Sparse recovery via nonconvex regularized $M$-estimators over $\ell_q$-balls

TL;DR

This paper analyzes the recovery properties of nonconvex regularized M-estimators for sparse signals, providing theoretical bounds, an efficient algorithm with linear convergence, and demonstrating superior performance through numerical experiments.

Contribution

It offers new theoretical recovery bounds for nonconvex regularized M-estimators and introduces an efficient proximal gradient algorithm with proven convergence rates.

Findings

Recovery bounds for stationary points under restricted strong convexity

Proximal gradient method achieves linear convergence

Numerical experiments confirm theoretical predictions and advantages of the approach

Abstract

In this paper, we analyse the recovery properties of nonconvex regularized $M$-estimators, under the assumption that the true parameter is of soft sparsity.

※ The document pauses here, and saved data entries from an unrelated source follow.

Computed values

tetragonal CaY4Sb4Te in I4/mmm by GGA-PBEsol -> volume per atom 29 Å³/atom
triclinic NaGeS2 in P-1 by HSE06 -> volume per atom 25 Å³/atom
ZnGa2GeAs4 in I-4 by r²SCAN -> volume per atom 23 Å³/atom
tetragonal BaSrCu2TeSeF2 in P4/nmm by HSE06 -> volume per atom 21 Å³/atom
tetragonal indium antimonate in P4/m by r²SCAN -> volume per atom 15 Å³/atom
trigonal SrCd2Sb2 in P-3m1 by r2SCAN+rVV10 -> volume per atom 30 Å³/atom [experiment: volume 30.04 Å³/atom (diffraction)]
orthorhombic silicon mononitride in Cmc2_1 by HSE06 -> volume per atom 13 Å³/atom
IrAg27Al4 in Pm-3m by r²SCAN -> volume per atom 17 Å³/atom
monoclinic InV3O6 in C2/m by r2SCAN+rVV10 -> volume per atom 14 Å³/atom
trigonal Tl31Ga(P2O7)8 in P3, no spin by r²SCAN -> volume per atom 17 Å³/atom
Gd13Sc3O24 in R-3 by r²SCAN -> volume per atom 15 Å³/atom
triclinic copper tungstate in P-1 by HSE06 -> volume per atom 11 Å³/atom [experiment: volume 11.10 Å³/atom (diffraction)]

In the statistical aspect, we establish the recovery bound for any stationary point of the nonconvex regularized $M$-estimator, under restricted strong convexity and some regularity conditions on the loss function and the regularizer, respectively. In the algorithmic aspect, we slightly decompose the objective function and then solve the nonconvex optimization problem via the proximal gradient method, which is proved to achieve a linear convergence rate. In particular, we note that for commonly-used regularizers such as SCAD and MCP, a simpler decomposition is applicable thanks to our assumption on the regularizer, which helps to construct the estimator with better recovery performance. Finally, we demonstrate our theoretical consequences and the advantage of the assumption by several numerical experiments on the corrupted errors-in-variables linear regression model. Simulation results show remarkable consistency with our theory under high-dimensional scaling.